Simple Delights

Tuesday, 25 June 2013


Well this is the season always make me think of hot spicy curry. Is winter now in down side of the earth. It still occurred to me having winter in the mid year make us all here so special . While other side of the earth is having beautiful spring, summer cozy warm environment, ours is cold , dry and slow is just so different .
The curry thought bring up this idea of making some special Malaysia snack and it has been awhile I have an authentic curry puff in Australia. Instead of waiting to find a right stall why not make some for myself and friends =) Yup we have another steamboat night to celebrate Rice Dumpling festival and everyone take home a curry puff as snack/breakfast for the next day .
So here is the recipe I used for making this delicious Chicken Curry Puffs -> Nasilemaklover
Curry chicken fillings
750g  chicken mince
3oog  potatoes ( 3 large potatoes) - cut into small cubes
4Tbsp of Baba curry powder
8 pc of curry leaves
3Tbsp of Baba chili powder ( it can reduce if you prefer less spicy)
2 small onion- cut in small wedges size
3 tbsp cooking oil
Seasoning :
1tbsp soya sauce
1/2 tbsp salt
Method :
1. In a wok put in oil , when the oil turn hot put in the onion and curry leave sauté it till fragrant
2. Put the potatoes in a microwave container sprinkle some salt , pour enough water to cover it and boil in microwave for about 15min. This step help to prevent potatoes undercook during the stir fried process.
3.Once the onion and curry leave has been sauted till fragrant add in the chicken mince and stir fried till well. Put in the chili powder , constantly mixed well with the chicken
4. Pour in the cooked potatoes to the curry chicken mixture continue to combine the potatoes with into the curry chicken .
5. Put in the chili powder, soya sauce and salt. Taste to seasoning to your liking.
6. Once the chicken mince is cooked , off the fire and leave it aside to cool.
If the curry is too dry you can add some water in the wok when putting the potatoes .

▶ WHAT YOU NEED TO DO
List every ingredient that the curry puff recipe gives under "Curry chicken fillings" and before "Seasoning", leaving out amounts and notes on cutting or spiciness.

▶ RECORDED DATA
The reaction O-H* + TaCl5 → O-TaCl4* + HCl at a full inhibitor layer of (dimethylamino)trimethylsilane (bound by SiMe3(NMe2) + H* → SiC3H9* + C2H7N; 2.8 per nm²), less one molecule per cell, on a-SiO2 with a surface OH coverage of 4.1 per nm² (at a gas pressure of 10 Pa, in a 1.45 nm² simulation cell) was studied in transition-state theory on optB88-vdW//r2SCAN+rVV10 (remark: not checked against measurements; one patch of a glass that a learned potential made; the slab has a lower form; with estimated vibrations), where its Arrhenius activation energy for reaction from the adsorbed state (400 °C) equals 0.82 eV, its log10 of the first-order rate constant for reaction of the adsorbed species, in s⁻¹, at 400 °C equals 7.1, its log kb (base 10, backward reaction, s⁻¹) at 400 °C equals 8.7, its Arrhenius activation energy for product desorption into the gas phase at 400 °C equals 0.28 eV, its log10[k_des(product) (s⁻¹)] at 400 °C equals 12.0 and its log10 of the reactive sticking coefficient at 400 °C equals -3.7. Within CCSD(T)//PBE0-D3(BJ), the gas-phase reaction AlH2(OEt) → AlH2(OH) + C2H4 (remark: not checked against measurements) is found to have a Δ‡H at 298 K (one step) of 270.8 kJ mol⁻¹. Within RPBE//rev-vdW-DF2, the elementary step CNH2* → CNH* + H* at the Al/Sc-terminated (111) surface of Al3Sc is found to have a transition-state energy relative to the adsorbed reactant of 1.15 eV. aluminum-doped ZrO2, antipolar orthorhombic phase (Pbca), 6.25% of cation sites doped, 1.56% of oxygen sites vacant as compensation (epitaxially strained to the (001) plane of the polar phase at -3% biaxial strain, in its own lowest-energy orientation, single Zr30Al2O63 SQS) was studied in DFT-LDA (remark: not checked against measurements), where its smallest pseudocubic lattice constant equals 4.850 Å, its intermediate axis length of the pseudocubic unit cell equals 5.034 Å and its longest pseudocubic lattice constant equals 5.231 Å. Within HSE06 on r2SCAN geometries, an O atom (bonded to 3 In and 1 Zn; 3.35 Å from the defect) at an O vacancy (charge 0; the missing O was bonded to 1 In and 3 Zn; nearest metals In at 1.5 Å, Zn at 1.5 Å, Zn at 2.4 Å, Zn at 2.9 Å and In at 3.5 Å) in amorphous In-Ga-Zn oxide (In:Ga:Zn = 5:1:6) (remark: such values missed their lab check; a learned potential made the glass; it may ionize in a larger cell; the sign means little, as η is near 1) is found to have a ¹⁷O quadrupolar coupling constant C_Q of 1.60 MHz. Within r2SCAN meta-GGA, the recoil ejection of Cl from the surface of dimerized Si(100) (2×1) carrying 0.8 Cl atoms/nm² on former H sites of an adlayer of one H per dimer atom (Cl recoil perpendicular to and away from the surface, outermost site, 1 Cl–Si surface bond, cell area 1.18 nm², 0 K) (remark: Bader's method divides the host's own bonds unreliably) is found to have an avg. Bader charge (bonded Si neighbors, pre-kick) of 0.57 e. Within r2SCAN+rVV10, one Li atom adsorbed on a freestanding 1H-MoS2 monolayer bearing one upper-surface V_S, at 4% biaxial tension (remark: this method missed its lab check) is found to have an E_sheet + E_free atom − E_sheet+atom at the most stable site of 3.09 eV, a transition-state energy relative to the isolated atom, for passage through the sheet of 0.39 eV, an adsorption energy at the most stable site relative to bulk Li, negative if more stable than the bulk of -1.47 eV, an energy change on moving one Li atom from the bulk to the transition state for crossing the sheet of 2.01 eV, an energy of the lowest-energy site referenced to the adatom on the pristine sheet of -0.56 eV and a saddle-point energy for permeation through the sheet, relative to an adatom on the pristine sheet of 2.92 eV. Within CCSD(T)//ωB97X-D3(BJ), the gas-phase dissociative electron attachment e⁻ + MoSCl4 → MoCl4 + S⁻ (remark: not checked against measurements; some of this molecule's thresholds have a large triples correction) is found to have a thermochemical threshold at 0 K of 0.91 eV. Within ωB97X-D3(BJ), gaseous Pt((CH3)3CNH)Cl(CO)2 is found to have a permanent electric dipole moment (μ) of 3.52 D. Within r2SCAN+rVV10//rev-vdW-DF2, the loss of one H atom from adsorbed CH2CHCHCH2 to the Mo(110) surface, leaving CH2CHCCH2* and H* (remark: not checked against measurements) is found to have a reaction energy relative to isolated adsorbed species, without coadsorbate interactions of -0.62 eV. Within DD-RSH-CAM, Sr on Si's site in Si2ON2 (Cmc21) (remark: this charge state isn't settled) is found to have a nearest-neighbour Sr–O distance, charge state -1 of 2.18 Å, an off-center displacement of Sr (charge state -1) of 1.99 Å, a nearest-neighbour Sr–O distance, charge state -2 of 2.18 Å and an off-center displacement of Sr (charge state -2) of 0.86 Å. Within detailed balance with unit sticking on RPBE//rev-vdW-DF2, ZrBr3 adsorbed on Si-terminated ZrSi2(021) (axes c < a < b) (remark: the same calculation in rev-vdW-DF2 missed its lab check on binding energies) is found to have a log10 k_des(200 °C) in s⁻¹ of -2.6, a log10 k_des(300 °C) in s⁻¹ of 1.0 and a log10 k_des(400 °C) in s⁻¹ of 3.5.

▶ ANSWER TO THIS EXERCISE
The ingredients are chicken mince, potatoes, Baba curry powder, curry leaves, Baba chili powder, small onion and cooking oil.